■ What the task asks
List every individual transporter that the text on the CTS simulation model names in connection with the transporter class.

4. Developed simulation model Modeling CTS using an object-oriented approach is reasonable for the following two reasons: 1. Object and physical entity correspondence: It is possible to establish a one to one correspondence between model objects and system entities (i.e. a transporter class with class instances corresponding to individual transporter: transfer crane, gantry crane, yard tractor, etc.). Such a correspondence between model units and physical components makes the modeling process more accessible and intuitive. This correspondence also makes the model-based reasoning process more straightforward and potentially more efficient. 2. System hierarchy and model hierarchy correspondence: A higher level mapping between the actual system and the model can also be achieved at the structural level. Explicit representation of that hierarchy is often important

in solving control problems. Once again, such hierarchies are easily implemented in ‘classcascading’. Hierarchical modeling also gives the additional advantage of viewing and manipulating the system model at various levels of abstraction.

4.1. System hierarchy The system hierarchy of a CTS is described in Fig. 2. Objects, previously defined, can be used to build hierarchies of descendant objects, with each descendant inheriting its ancestor’s code and data [8]. Fig. 2 illustrates the block object code inheriting the container yard object characteristics.

4.2. Application of material flow objects Fig. 3 describes the application of material flow objects in our CTS simulation model. The key facilities and subsystems are defined as the various types of objects. Fig. 3 includes various types of objects, which are defined below. Movable object: it can change its position and reside in other material flow elements. Stationary object: it cannot change its position and does not reside in other material flow elements.

■ Material provided
[-4.788, 8.553, 16.594], [4.825, 3.805, 16.662], [-0.014, 6.238, 16.705], [-1.421, 3.055, 16.692], [1.444, 9.36, 16.659], [1.081, 1.735, 17.065], [2.834, 4.855, 17.116], [-2.068, 7.197, 17.073], [-3.469, 4.044, 17.109], [-0.579, 10.371, 17.059], [-6.158, 7.277, 17.93], [3.424, 2.504, 17.937], [-1.287, 4.919, 17.968], [5.094, 5.667, 17.947], [0.144, 8.082, 17.966], [-0.316, 0.45, 18.312], [1.435, 3.569, 18.351], [-3.327, 5.883, 18.394], [3.078, 6.693, 18.399], [-1.903, 9.061, 18.342], [-3.93, 8.079, 18.858], [5.56, 3.397, 18.946], [0.944, 5.802, 18.849], [-0.633, 2.66, 18.929], [2.416, 8.907, 18.812], [1.629, 1.431, 19.598], [3.289, 4.614, 19.634], [-1.508, 6.944, 19.688], [-2.986, 3.823, 19.698], [0.006, 10.065, 19.651], [-5.794, 7.073, 20.145], [3.641, 2.389, 20.19], [-0.888, 4.747, 20.178], [5.344, 5.534, 20.198], [0.599, 7.869, 20.153], [-0.528, 0.55, 20.578], [1.126, 3.718, 20.584], [-3.749, 6.09, 20.586], [2.646, 6.898, 20.586], [-2.205, 9.218, 20.579], [-4.464, 8.378, 21.432], [5.006, 3.683, 21.466], [0.433, 6.038, 21.454], [-1.147, 2.898, 21.452], [1.906, 9.162, 21.447], [0.851, 1.852, 21.85], [2.476, 5.034, 21.843], [-2.429, 7.375, 21.868], [-3.906, 4.26, 21.885], [-0.865, 10.5, 21.885], [-6.657, 7.49, 22.361], [2.859, 2.802, 22.437], [-1.803, 5.176, 22.355], [4.516, 5.981, 22.394], [-0.327, 8.304, 22.328], [6.806, 4.753, 23.088], [0.595, 4.051, 23.118], [-4.272, 6.333, 23.218], [2.118, 7.169, 23.214], [-2.736, 9.42, 23.148], [-4.856, 8.575, 23.636], [4.848, 3.756, 23.741], [0.023, 6.237, 23.664], [-1.387, 3.028, 23.69], [1.431, 9.387, 23.63], [1.02, 1.753, 24.137], [2.836, 4.844, 24.048], [-2.0, 7.226, 24.064], [-3.443, 4.007, 24.061], [-0.632, 10.364, 24.17], [-6.213, 7.29, 24.902], [3.404, 2.513, 24.969], [-1.217, 4.88, 24.958], [5.131, 5.647, 24.934], [0.199, 8.075, 24.939]]}, "structure_relaxed_in_r2scan": {"lattice_angstrom": [[7.861, 3.931, 0.0], [-7.861, 7.861, 0.0], [-1.583, 1.52, 41.616]], "species": ["Si", "Si", "Si", "Si", "Si", "Ni", "Ni", "Ni", "Ni", "Ni", "Ni", "Ni", "Ni", "Ni", "Ni", "Si", "Si", "Si", "Si", "Si", "Ni", "Ni", "Ni", "Ni", "Ni", "Ni", "Ni", "Ni", "P", "P", "P", "P", "P", "P", "Ga", "Ga", "Ga", "Ga", "Ga", "Ga", "As", "As", "As", "As", "As", "As", "Ga", "Ga", "Ga", "Ga", "Ga", "Ga", "P", "P", "P", "P", "P", "P", "Ga", "Ga", "Ga", "Ga", "Ga", "Ga", "As", "As", "As", "As", "As", "As", "Ga", "Ga", "Ga", "Ga", "Ga", "Ga", "P", "P", "P", "P", "P", "P", "Ga", "Ga", "Ga", "Ga", "Ga", "Ga", "As", "As", "As", "As", "As", "As", "Ga", "Ga", "Ga", "Ga", "Ga", "Ga", "P", "P", "P", "P", "P", "P", "Ga", "Ga", "Ga", "Ga", "Ga", "Ga", "As", "As", "As", "As", "As", "As", "Ga", "Ga", "Ga", "Ga", "Ga", "Ga", "P", "P", "P", "P", "P", "P", "Ga", "Ga", "Ni", "Ga", "Ga", "Ga", "Ga", "Ni", "Ni", "Ni", "Ni", "Ni", "Ni", "Ni", "Ni", "Ni", "Si", "Ni", "Si", "Si", "Si", "Si", "Ni", "Ni", "Ni", "Ni", "Ni", "Ni", "Ni", "Ni", "Ni", "Ni", "Si", "Si", "Si", "Si", "Si", "Ni", "Ni", "Ni", "Ni", "Ni", "Ni", "Ni", "Ni", "Ni", "Ni", "Si", "Si", "Si", "Si", "Si", "Ni", "Ni", "Ni", "Ni", "Ni", "Ni", "Ni", "Ni", "Ni", "Ni", "Si", "Si", "Si", "Si", "Si", "Ni", "Ni", "Ni", "Ni", "Ni", "Ni", "Ni", "Ni", "Ni", "Ni", "Si", "Si", "Si", "Si", "Si", "Ni", "Ni", "Ni", "Ni", "Ni", "Ni", "Ni", "Ni", "Ni", "Ni", "Si", "Si", "Si", "Si", "Si", "Ni", "Ni", "Ni", "Ni", "Ni", "Ni", "Ni", "Ni", "Ni", "Ni", "Si", "Si", "Si", "Si", "Si", "Ni", "Ni", "Ni", "Ni", "Ni", "Ni", "Ni", "Ni", "Ni", "Ni"], "cartesian_positions_angstrom": [[-1.675, 4.318, -16.327], [3.028, 2.093, -16.27], [4.693, 5.162, -16.296], [-6.592, 6.787, -16.114], [-0.251, 7.494, -16.013], [0.992, 1.16, -15.751], [-2.326, 6.521, -15.985], [4.06, 7.392, -15.979], [-0.725, 9.7, -15.62], [2.527, 4.307, -15.82], 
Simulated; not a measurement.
{"formula": "CsTlGeSeS2", "space_group": "C2/m", "property": "electric field gradients and quadrupole couplings", "method": {"name": "r²SCAN+rVV10", "program": "dft", "known_error": "In our tests on 74 crystals, 83 quadrupole couplings of various elements lay typically 10% from the measured ones, and within 25% four times in five, though small ones can be far off."}, "notes": ["The gradients are for atoms at rest. Vzz is the tensor's principal value of largest size. A coupling is the size of eQVzz/h, for the isotope's tabulated quadrupole moment Q (Stone, IAEA, INDC(NDS)-0833, 2021). A site's number counts its element's sites in the structure's order.", "Spin–orbit coupling is left out, which can move the gradients at and beside Tl. In our tests it moved some heavy elements' by next to nothing, and Bi's in Bi₂Se₃ by over half.", "We haven't compared a gradient at Tl with measurement, so the known error doesn't cover it.", "The remaining notes are on the crystal's structure and ground state.", "The gap in r²SCAN+rVV10 is typically 20 to 30% too narrow, by our tests."], "caution": "Some of these results are doubtful; see the notes after them.", "structure": {"cell": {"a": 13.575, "b": 6.908, "c": 9.971, "beta": 127.42}, "sites": [["Cs", "4i", 0.2142, 0, 0.843], ["Tl", "4i", 0.4074, 0, 0.6178], ["Ge", "4i", 0.1185, 0, 0.1889], ["Se", "4i", 0.1172, 0, 0.4189], ["S", "4g", 0, 0.2415, 0], ["S", "4i", 0.3044, 0, 0.2578]], "relaxed_in": "r²SCAN+rVV10", "starting_structure": "a calculated one from the Open Quantum Materials Database"}, "values": {"sites": {"Cs": {"Vzz_1e21_V_per_m2": 4.15, "asymmetry": 0.3, "isotope": "133Cs", "quadrupole_coupling_size_MHz": 0.344, "highest_NQR_line_MHz": 0.073}, "Tl": {"Vzz_1e21_V_per_m2": -10.9, "asymmetry": 0.31}, "Ge": {"Vzz_1e21_V_per_m2": 6.97, "asymmetry": 0.86, "isotope": "73Ge", "quadrupole_coupling_size_MHz": 33.0, "highest_NQR_line_MHz": 5.16}, "Se": {"Vzz_1e21_V_per_m2": 33.9, "asymmetry": 0.1}, "S1": {"Vzz_1e21_V_per_m2": -14.0, "asymmetry": 0.67, "Vzz_axis": "at 89° to its shortest bond (to Ge)", "isotope": "33S", "quadrupole_coupling_size_MHz": 23.5, "highest_NQR_line_MHz": 12.6}, "S2": {"Vzz_1e21_V_per_m2": 15.5, "asymmetry": 0.22, "Vzz_axis": "towards a neighbouring Ge", "isotope": "33S", "quadrupole_coupling_size_MHz": 26.0, "highest_NQR_line_MHz": 13.1}}}, "ground_state": {"method": "r²SCAN+rVV10", "program": "dft", "energy_above_hull_meV_per_atom": 0, "magnetic_order": "none"}, "notes_on_the_results": {"notes": ["By Löwdin's projections, S1's p orbital along the axis of Vzz holds 1.77 electrons, and the two across it 1.38 each on average; S2's p orbital along the axis of Vzz holds 1.27 electrons, and the two across it 1.67 each on average. These counts move charge from anions to cations, so they compare only between sites with like neighbours, and to about 0.03 electron. In our tests such counts followed large changes of a gradient, but not always those of about 10%.", "Where the asymmetry is near 1, Vzz's sign and axis say little.", "The remaining notes are on the crystal's structure and ground state.", "The crystal's relaxation began in space group P-1 with 12 atoms in the primitive cell, and ended within 0.03 Å of the higher symmetry of space group C2/m."]}, "run_times": {"this_property": ["r²SCAN+rVV10 single point with electric field gradients (12 atoms, 120 k-points): 8 s on 16 vCPUs (AMD EPYC).", "r²SCAN+rVV10 single point (12 atoms, 120 k-points): 10 s on 16 vCPUs (AMD EPYC).", "Together these used 4.8 vCPU-minutes."]}}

■ Response box
Transfer crane, gantry crane, yard tractor